* **Work to complete**: According to the commit page on ldlm pool fixes, which function is replaced with ktime_get_seconds?

Whamcloud - gitweb
LU-11518 ldlm: pool fixes 63/39563/6
authorVitaly Fertman <c17818@cray.com>
Fri, 31 Jul 2020 18:30:09 +0000 (21:30 +0300)
committerOleg Drokin <green@whamcloud.com>
Sat, 19 Sep 2020 14:13:12 +0000 (14:13 +0000)
At the time the client side recalc period was increased up to 10secs
the grant & cancel rates started showing the speed not in seconds but
in tens of seconds.

At the pool initialization time, the server side recalc job should not
be delayed on client's recalc period.

It may happen an NS time is significant and comparable (or even more)
than the recalc period of the next NS (all the following NS's) in the
list. If the time has been already spent on the next NS, it does not
mean we want to double the delay for the original NS and recalc after
next N secs.

Make lock volume factor more fine grained (default is 100 now vs the
original 1): it is likely to cancel locks on clients twice faster than
server requested is too fast.

Protect missed pl_server_lock_volume update by the pool lock.

Replace ktime_get_real_seconds with ktime_get_seconds for the recal
interval.

Signed-off-by: Vitaly Fertman <c17818@cray.com>
Change-Id: Icba73209682a1b1d0d20c087581fad4f73ee3389
HPE-bug-id: LUS-8678
Reviewed-by: Andriy Skulysh <c17819@cray.com>
Reviewed-by: Alexey Lyashkov <c17817@cray.com>
Tested-by: Alexander Lezhoev <c17454@cray.com>
Reviewed-on: https://review.whamcloud.com/39563
Tested-by: jenkins <devops@whamcloud.com>
Reviewed-by: Andreas Dilger <adilger@whamcloud.com>
Reviewed-by: Gu Zheng <gzheng@ddn.com>
Tested-by: Maloo <maloo@whamcloud.com>
Reviewed-by: Oleg Drokin <green@whamcloud.com>
lustre/include/lustre_dlm.h
lustre/ldlm/ldlm_pool.c
lustre/ldlm/ldlm_request.c
lustre/tests/sanity.sh

index f1071bd..5cc31e9 100644 (file)

* **Collected data**:
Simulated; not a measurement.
{"formula": "C11H9F3N2O3", "space_group": "P-1", "property": "Bader charges", "method": {"name": "r²SCAN+rVV10, with Bader's analysis of the density", "program": "our DFT code", "known_error": "In our tests on over 100 crystals, our DFT code's and VASP's mean charges of an element differed by 0.01 e in the median, and by about 0.3 e at most, in perchlorates, where our DFT code's match a calculation with all the electrons."}, "notes": ["Sites are numbered by element in the order of the structure's list, and are given only where an element's atoms differ by 0.05 e or more.", "A Bader charge is not an oxidation state: in a salt it's usually smaller, and in an alloy it also counts how the atoms share the space.", "Our own script averages the atoms' charges, and gives any maximum of the density on a bond between two like atoms of a non-metal or metalloid to those atoms.", "The remaining notes are on the crystal's structure and ground state.", "In a crystal of molecules, the gap in r²SCAN+rVV10 was typically 35 to 45% narrower than by G₀W₀ in our tests."], "structure": {"cell": {"a": 5.456, "b": 7.6, "c": 14.86, "alpha": 100.77, "beta": 93.36, "gamma": 114.59}, "sites": [["C", "2i", -0.0133, 0.2172, 0.3096], ["C", "2i", 0.0196, 0.5989, 0.8157], ["C", "2i", 0.0798, 0.8251, 0.6057], ["C", "2i", 0.0958, 0.6562, 0.7268], ["C", "2i", 0.2304, 0.739, 0.5589], ["C", "2i", 0.2278, 0.7527, 0.1641], ["C", "2i", 0.2477, 0.5726, 0.6782], ["C", "2i", 0.262, 0.5846, 0.1953], ["C", "2i", 0.2686, 0.3312, 0.098], ["C", "2i", 0.3166, 0.6139, 0.5941], ["C", "2i", 0.3421, 0.1988, 0.0307], ["H", "2i", 0.0167, 0.9224, 0.5764], ["H", "2i", 0.1007, 0.1497, 0.2714], ["H", "2i", 0.181, 0.5729, 0.8492], ["H", "2i", 0.2013, 0.1423, 0.9658], ["H", "2i", 0.3103, 0.4737, 0.7066], ["H", "2i", 0.3292, 0.071, 0.0571], ["H", "2i", 0.363, 0.6448, 0.2674], ["H", "2i", 0.4345, 0.5497, 0.5567], ["H", "2i", 0.4532, 0.7192, 0.9834], ["O", "2i", 0.0146, 0.2471, 0.1208], ["O", "2i", 0.2153, 0.883, 0.4361], ["O", "2i", 0.433, 0.7007, 0.4292], ["N", "2i", 0.2975, 0.7773, 0.4689], ["N", "2i", 0.4207, 0.514, 0.136], ["F", "2i", 0.0757, 0.8168, 0.2168], ["F", "2i", 0.1016, 0.6955, 0.0755], ["F", "2i", 0.4681, 0.9096, 0.169]], "relaxed_in": "r²SCAN+rVV10", "starting_structure": "a measured one from the Crystallography Open Database"}, "values": {"mean_charges_e": {"C": 0.38, "H": 0.09, "O": -0.71, "N": -0.43, "F": -0.68}, "charges_of_unlike_sites_e": {"C1": 0.0, "C2": 0.45, "C3": 0.01, "C4": -0.02, "C5": 0.22, "C6": 1.84, "C7": -0.01, "C8": 0.37, "C9": 1.29, "C10": 0.01, "C11": 0.0, "H1": 0.14, "H2": 0.09, "H3": 0.09, "H4": 0.09, "H5": 0.08, "H6": 0.06, "H7": 0.1, "H8": 0.12, "H9": 0.07, "O1": -1.12, "O2": -0.49, "O3": -0.51, "N1": 0.36, "N2": -1.22}, "mean_basin_volumes_Å3": {"C": 8.8, "H": 5.9, "O": 15.8, "N": 11.5, "F": 15.3}}, "ground_state": {"method": "r²SCAN+rVV10", "program": "our DFT code", "energy_above_hull_meV_per_atom": 389, "magnetic_order": "none"}, "notes_on_the_results": {"notes": ["The remaining notes are on the crystal's structure and ground state.", "Its volume ends 10% smaller than in the measured structure from which it began. The calculation leaves out thermal and zero-point expansion."]}, "run_times": {"this_property": ["Our DFT code, r²SCAN+rVV10 single point with Bader charges (56 atoms, 96 k-points): 41 s on 16 vCPUs (AMD EPYC)."]}}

* **Completed exercise**: ktime_get_real_seconds